III. Date of Effectiveness of the
Proposed Rule Change and Timing for
Commission Action
Within 35 days of the date of
publication of this notice in the Federal
Register or within such longer period (i)
as the Commission may designate up to
90 days of such date if it finds such
longer period to be appropriate and
publishes its reasons for so finding or
(ii) as to which Amex consents, the
Commission will:
A. By order approve such proposed
rule change, or
B. institute proceedings to determine
whether the proposed rule change
should be disapproved.
The Commission is considering
granting accelerated approval of the
proposed rule change, as amended, at
the end of a 15-day comment period.69
IV. Solicitation of Comments
Interested persons are invited to
submit written data, views, and
arguments concerning the foregoing,
including whether the proposed rule
change, as amended, is consistent with
the Act. Comments may be submitted by
any of the following methods:
Electronic Comments
• Use the Commission’s Internet
comment form (https://www.sec.gov/
rules/sro.shtml); or
• Send an e-mail to rulecomments@sec.gov. Please include File
Number SR–Amex–2006–101 on the
subject line.
Paper Comments
• Send paper comments in triplicate
to Nancy M. Morris, Secretary,
Securities and Exchange Commission,
100 F Street, NE., Washington, DC
20549–1090.
All submissions should refer to File
Number SR–Amex–2006–101. This file
number should be included on the
subject line if e-mail is used.

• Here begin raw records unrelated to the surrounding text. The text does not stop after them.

Si–Si bond-breaking reaction in H2O solution between the OH⁻ anion and an edge SiH(OH)-Si unit of the H-saturated Si10 cage representing a silicon (100) facet, microsolvated by 3 extra waters, 1 mol/L etchant, associative route | ωB97M-V/SMD//B3LYP-D4 (remark: this method missed its lab check) | gas-phase ΔE_el part of the activation Gibbs energy at 25 °C 33.0 kJ mol⁻¹ | continuum solvation component of the Gibbs free energy barrier at 25 °C 15.2 kJ mol⁻¹ | vibrational zero-point term in the activation Gibbs energy at T = 25 °C 0.1 kJ mol⁻¹ | thermal correction to ΔH‡ at 25 °C (ZPE not included) -5.1 kJ mol⁻¹ | −TΔS‡ at 25 °C 13.8 kJ mol⁻¹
Computed values

Formula & System & Theory & Remark & Log10 of the prefactor in s⁻¹ (including the zero-point term, 900 °C) \\
\hline
hydrogenated amorphous silicon carbonitride (SiCN:H) with 39% H (modelled as Si36N22C28H54) & reaction Si-C + NH3 → Si-NH2 + H-C of one molecule with one Si-C bond, at one 1.9 Å bond picked as typical, with the attacked Si bonded to 1 N and 3 C, and the leaving C to 1 H and 3 Si at angles of 104°, 110° and 121° to the bond & transition-state theory on r²SCAN+rVV10 & not checked against measurements; the glass is a bond-switching model; no tunnelling or back reaction & 13.8 \\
Calculated properties

## (102) MgHg2CdTe4 surface [I-42m], MgHg2CdTe4-terminated, with MgHg2CdTe4 beneath, from the bulk band edges
hybrid DFT (HSE06) results
electron affinity (EA): 4.53 eV

## (11-1) K4B10O15(OH)4 surface [C2/c], K-terminated, with half a layer of K2H2 and O beneath, from the bulk band edges
hybrid DFT (HSE06) results
electron affinity (EA): -0.36 eV

## (110) VSbO5 surface [C2/c], terminated by O (out of VO), with V (out of VO) and O beneath, from the bulk band edges
DFT (r2SCAN) results
electron affinity (EA): 7.49 eV

## Ag3AsSe3 [R3c], (11-20) surface, ending in Ag over AgSe, from the bulk band edges
hybrid DFT (HSE06) results
electron affinity (EA): 3.60 eV

## (11-1) AgInSeS surface [Cc], Se-terminated, with In beneath, from the bulk band edges
hybrid DFT (HSE06) results
electron affinity (EA): 4.85 eV

## Mn2CrSbO6 [P21/c], (001) surface, ending in 2 O over CrSb, from the bulk band edges
r2SCAN+U results
electron affinity (EA): 3.33 eV

## (0001) SrZnPdF6 surface [P312], terminated by half a layer of ZnPd, with 3 F beneath, from the bulk band edges
DFT (r2SCAN) results
electron affinity (EA): 4.46 eV

## (011) MnFe(BO3)2 surface [P-1], terminated by 2 O, with MnFeB2O2 beneath, from the bulk band edges
hybrid DFT (HSE06) results
electron affinity (EA): 5.90 eV

## merwinite (Ca3MgSi2O8), (101)-oriented surface, Ca-terminated, with Ca2O2 beneath, from the bulk band edges
hybrid DFT (HSE06) results
electron affinity (EA): -0.83 eV

## (2-10) Li2CuW2O8 surface [P-1], terminated by O (out of CuO4), with LiO2, W, CuO3 (out of CuO4) and W beneath, from the bulk band edges
DFT (r2SCAN) results
electron affinity (EA): 6.27 eV

## (01-12) FeAlF6 surface [R-3], F-terminated, with 2 F beneath, from the bulk band edges
hybrid DFT (HSE06) results
electron affinity (EA): 7.12 eV

## (111) SbSe2 surface [C2/m], Se-terminated, with Se and Sb beneath, from the bulk band edges
hybrid DFT (HSE06) results
electron affinity (EA): 4.35 eV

First-principles data

- zirconium silicon sulfide in P4/nmm, #129, -1% biaxial strain in the (110) plane: r2SCAN lowest optical phonon at the zone centre (negative if imaginary) 133.0 cm⁻¹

DFT results

Compound	Space group	Case	Functional	Remark	Result	experiment
rhombohedral CoCu$_5$Sn$_6$	R$\bar{3}$, rhombohedral	Cu-site Mn (site 1 of 3), 1 in 20	r2SCAN	-	lattice constant a 7.089 Å; lattice constant c 15.15 Å; mean distance from the doped site to its 8 nearest neighbours 2.684 Å; change in volume per atom 0.592 %	-
NaInSeTe	Cc	-	r2SCAN	-	lattice constant a 9.881 Å; lattice constant b 9.923 Å; lattice constant c 7.276 Å	-
monoclinic Mg$_3$MoN$_4$	C2/m, monoclinic	-	r2SCAN	-	lattice constant a 9.078 Å; lattice constant b 7.122 Å; lattice constant c 6.026 Å	-
hexagonal PdNiGe	P$\bar{6}$2m, hexagonal	-	r2SCAN	-	lattice constant a 6.234 Å; lattice constant c 3.574 Å; density 9.843 g/cm³; mean distance to the nearest neighbour 2.419 Å; shortest distance between two atoms 2.369 Å	PdNiGe (PbFCl type, P4/nmm): density 9.74 g/cm³ (X-ray density, X-ray diffraction)
orthorhombic WMoS$_2$Se$_2$	Pmc2$_1$, orthorhombic	-	r2SCAN+D3(BJ)	-	lattice constant a 3.234 Å; lattice constant b 5.593 Å; lattice constant c 12.84 Å; density 7.176 g/cm³; mean distance to the nearest neighbour 2.441 Å; mean spacing of the layers 6.419 Å	-
Ruddlesden–Popper Sr$_3$Ti$_2$O$_7$	I4/mmm, tetragonal	Sr-site Ir (9-fold site), 1 in 12	HSE06	-	lattice constant a 3.900 Å; lattice constant c 20.26 Å; change in volume per atom 0.237 %	-
orthorhombic Hf$_2$MoPtSi$_2$	Pmn2$_1$, orthorhombic	Hf-site Zr (9-fold site), 1 in 8	r2SCAN	doubtful: the cells may differ in a second way, such as a distortion that only some of them made, so their differences needn't come from the stated change	lattice constant a 3.764 Å; lattice constant b 6.711 Å; lattice constant c 7.791 Å; mean distance from the doped site to its 9 nearest neighbours 2.903 Å	-
Sr2ZnAl3	Cm	Ca substituting for Sr (site 2 of 2), 1 in 8	r2SCAN	-	lattice constant a 11.10 Å; lattice constant b 4.693 Å; lattice constant c 7.819 Å; mean distance from the doped site to its 16 nearest neighbours 3.503 Å; change in volume per atom -1.325 %	-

Compound; Space group; System; Functional; Remark; Result
rhombohedral SrPtCuZn; R3m; neutral strontium self-interstitial (Sr_i), 32-atom cell, from the pure elements; DFT-PBEsol; -; E_form 1.63 eV
monoclinic Au4In3Sn3Sb2; Cm; neutral antimony monovacancy (V_Sb) (site 2 of 2), 36-atom cell, from the pure elements; DFT-HSE06; doubtful: it includes the strain energy of another functional's geometry; E_form -0.31 eV
NiBi2F8; -; Hf substituting for Bi in a sheet, 1 in 6; DFT-r2SCAN; not the ground state; "a-axis length 3.508 Å; b lattice parameter 19.02 Å; thickness t measured between outermost atomic centres 2.747 Å; average of the 8 shortest interatomic distances from the doping site 2.117 Å; relative change in area per atom -0.996 %"
rhombohedral La5Y3Sb8; R-3m; hafnium substitutional on yttrium (Hf_Y), 1 in 6; optB88-vdW; -; computed occupied-unoccupied gap 0.000 eV
monoclinic HfZr2N; C2/m; -; DFT-HSE06; -; average DOS within approximately ±0.4 eV of the Fermi level 0.376 states/eV per atom
NaTePO5; P-1; S substituting for O (site 5 of 5), 1 in 20; DFT-HSE06; -; "a-axis length 5.889 Å; b lattice parameter 6.744 Å; c-axis lattice parameter 6.983 Å; average distance from the dopant site to its nearest neighbor 2.025 Å; ΔV_atom/V_atom 5.281 %"
cubic Ca3Ir4Ge4; I-43m; -; DFT-r2SCAN; -; average DOS within approximately ±0.4 eV of the Fermi level 0.404 states/eV per atom
Sc3CP; Cmcm; (110) surface, 13.3 Å film; AM05; doubtful: it includes the strain energy of another functional's geometry; specific surface energy 1.92 J m-2
monoclinic MnAgIn2Se3S; Cm; -; DFT-HSE06; -; computed energy gap 0.00 eV
trigonal Sc3Ir3BGe2; P31m; neutral germanium-on-iridium antisite (Ge_Ir), 27-atom cell, from the pure elements; MACE-MPA-0 (machine-learned potential); -; E_form 1.51 eV
monoclinic Y6AsSb5; C2/m; neutral antimony monovacancy (V_Sb) (site 1 of 3), 36-atom cell, from the pure elements; MACE-MPA-0 (machine-learned potential); -; E_form 2.70 eV
monoclinic Ta6MoC7; C2/m; hafnium substitutional on tantalum (Hf_Ta) (site 1 of 3), 1 in 18; TM; doubtful: it includes the strain energy of another functional's geometry; ΔE_sub -0.90 eV
rhombohedral SrCa2Zn2Ga2; R-3m; -; DFT (LDA); -; average DOS within approximately ±0.2 eV of the Fermi level 0.349 states/eV per atom
Y2HfZrN4; P2/m; neutral Hf-on-Zr antisite, 64-atom cell, from the pure elements; DFT-HSE06; doubtful: it includes the strain energy of another functional's geometry; E_form 0.03 eV
monoclinic Sn4PtS9Se; Cm; two-dimensional crystal, 2 layers; r²SCAN+D3(BJ); -; "avg. NN distance r_NN 2.510 Å; thickness t measured between outermost atomic centres 8.949 Å; average spacing between neighboring layers 5.910 Å"
MgSc3Pd12; P4/mmm; neutral Mg-on-Pd antisite (site 1 of 5), 32-atom cell; DFT-r2SCAN; -; "average outward relaxation of the first-neighbor shell around the defect -0.027 Å; largest displacement of a host atom 0.054 Å"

Ge5Si in P3m1, P substituting for Si, 1 in 4
functional: MACE-MPA-0+D3(BJ) (machine-learned potential)
energy of substitution: 0.0 eV

In4Ga2NSb5 in P3m1
functional: r²SCAN
near-Fermi-level density of states (DOS, window half-width ≈ 0.4 eV): 0.109 states/eV per atom

HfTiBN in R3m, rhombohedral, Se-on-B substitution, 14.3% Se
functional: DFT-LDA
near-Fermi-level density of states (DOS, window half-width ≈ 0.4 eV): 0.270 states/eV per atom

NiAs-type CrSb in P63/mmc, hexagonal, (10-10) face, 13.7 Å film
functional: GGA-PBEsol
E_surf: 1.2 J m⁻²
{"formula": "Sn2As3P", "sg": "Imm2", "xc": "HSE06", "calculated Eg^dir [eV]": 1.76, "calculated density [g/cm³]": 4.91}
{"formula": "Cu2Ba3O5", "sg": "Immm", "xc": "r²SCAN+U", "rigidity modulus [GPa]": 47, "Young's modulus E [GPa]": 121}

Computed values

compound & system & functional & remark & result \\
\hline
amorphous InGaZnO4 (cooled at 3 K/ps) & O atom (bonded to 3 In and 1 Ga; to 2 In and 1 Ga without the defect; 2.48 Å from the defect) at interstitial H (charge -1; as a hydroxyl; nearest metals Ga at 2.4 Å, In at 2.7 Å, Ga at 2.7 Å, In at 2.9 Å and Ga at 3.2 Å) & HSE06 on r2SCAN geometries & such values missed their lab check; a learned potential made the glass; it may ionize in a larger cell; metals trap two of the electrons, and in HSE06 such forms are almost never as stable as charge +1 & ¹⁷O quadrupole coupling C_Q (eQV_zz/h) -3.21 MHz \\
180° wall between polar domains on the (10$\bar{1}$0) plane of wurtzite Zn$_{0.667}$Mg$_{0.333}$O & inversion domain boundary of zigzag IDB* type, one randomly generated alloy arrangement with 216 sites & r2SCAN+rVV10 & - & average bond length of Zn in the domain interior 1.971 Å; average bond length of Mg in the domain interior 1.961 Å; average zinc bond length at the domain wall 1.970 Å; average magnesium bond length at the domain wall 1.958 Å \\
Computed values

Calculations on the (11-20) surface of CdZn2S2Se [R3m] (7.9 Å film) with HSE06 yield an ionization potential (IP) of 6.50 eV.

[DFT-LDA] Mg2TiGeO6 (R3), -1% biaxial strain in the (0001) plane: lattice parameter along the a axis = 4.923 Å, c lattice constant = 13.71 Å, density = 4.590 g/cm3, mean distance to the closest neighbouring atom = 1.880 Å, distance from magnesium to the closest atom in its first coordination shell = 2.001 Å, d_max from Mg to its first coordination shell = 2.136 Å
[r2SCAN meta-GGA] hexagonal Al6 Cu1 Ir1 (P-6m2), at 2.5 GPa: ΔV/V = -1.836 %
[r2SCAN+D3(BJ)] tetragonal La3 Mo2 N3 O4 (I-4m2): average DOS within approximately ±0.4 eV of the Fermi level = 0.254 states/eV per atom
[EAM (force field)] orthorhombic Ni1 Pd1 (Pmmn): bulk modulus B = 158 GPa
[EAM (force field)] trigonal Fe1 Ni4 Pt1 (P3m1): cell volume per atom = 12 Å³ per atom
[DFT (PBE)] Co (Fm-3m), spins ferromagnetic: cell volume per atom = 11 Å³ per atom [experiment: Co (Fm-3m): volume 11.13 Å³/atom (diffraction)]
[DFT (PBEsol)] IrRhCo2 (Cm), +1% uniaxial strain along [010]: cell volume per atom = 12 Å³ per atom
[DFT (PBEsol)] Al5As2Sb3 (I-4m2), +0.5% biaxial strain in the (001) plane (remark: without LO-TO splitting): top zone-centre optical mode = 349 cm^-1
[PBE0] monoclinic Co2 F10 Mg1 Zn1 (C2): calculated bandgap energy = 4.3 eV
[DFT-LDA] cubic Ni2 Pd1 Sn1 (Fm-3m): E_form = -0.3 eV per atom
[DFT (PBEsol)] orthorhombic In1 Nb1 O4 (Cmmm): E_form = -2.3 eV per atom
[r2SCAN meta-GGA] PbTi2SnO6 (P4/mmm), at 3 GPa (remark: doubtful): CBM effective mass = 0.69 m₀
[DFT (PBE)] trigonal Cd1 Te2 Zn1 (P3m1): C33 = 76.07 GPa, C44 = 13.82 GPa, ν_VRH = 0.313, longitudinal wave speed cL in a polycrystal = 3.301 km/s, transverse elastic wave velocity in the polycrystal = 1.721 km/s, Debye temperature from elastic constants = 179.1 K
[DFT (PBE)] monoclinic C4 Hf1 Ti2 W1 (C2/m): cell volume per atom = 11 Å³ per atom
[DFT-LDA] hexagonal P2 Y1 (P6/mmm): E_form = -0.8 eV per atom
[WC] orthorhombic Cs2 Mn1 S2 (Ibam): calculated bandgap energy = 1.1 eV
[r2SCAN meta-GGA] CoIrNi2Si8 (R-3m), +2% uniaxial strain along [0001] (remark: doubtful: it includes the strain energy of another functional's geometry): strain energy = 3.829 meV/atom
[DFT (PBEsol)] monoclinic Pt1 Si4 Ti3 (Pm), -3% uniaxial strain along [001]: average DOS within approximately ±0.2 eV of the Fermi level = 0.654 states/eV per atom, strain energy = 4.313 meV/atom, uniaxial stress σ (positive in tension) = -2.852 GPa
[PBE+U] hexagonal C1 Gd1 Rh4 (P6/mmm): E_form = -0.2 eV per atom
[DFT (PBEsol)] monoclinic Co2 Ge1 O7 W1 (Cm): E_form = -1.4 eV per atom
[DFT-LDA] cubic B3 In1 N4 (P-43m): hole eff. mass (directional harmonic avg.) = 1.074 m₀, GH = 157.9 GPa, polycrystalline Young's modulus (Hill) = 401.4 GPa, C11 = 477.1 GPa, C12 = 199.0 GPa
[MACE-MPA-0+D3(BJ) (machine-learned potential)] rhombohedral Al1 Ga1 O3 (R3c), +1% uniaxial strain along [0001]: strain energy = 0.895 meV/atom, uniaxial stress σ (positive in tension) = 3.141 GPa
[DFT-LDA] rhombohedral As2 Ge1 Pb1 (R3m), on the lattice of PbSiAs2: average DOS within approximately ±0.2 eV of the Fermi level = 0.250 states/eV per atom, mean Fermi velocity ⟨vF⟩ = 5.114 10⁵ m/s
[PBE0@PBE] Mo1 Se4 W1, 2D form: calculated Eg (direct) = 2.771 eV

To help the
Commission process and review your
comments more efficiently, please use
only one method. The Commission will
post all comments on the Commission’s
Internet Web site (https://www.sec.gov/
rules/sro.shtml). Copies of the
69 Amex has requested accelerated approval of
this proposed rule change, as amended, prior to the
30th day after the date of publication of the notice
of the filing thereof, following the conclusion of a
15-day comment period.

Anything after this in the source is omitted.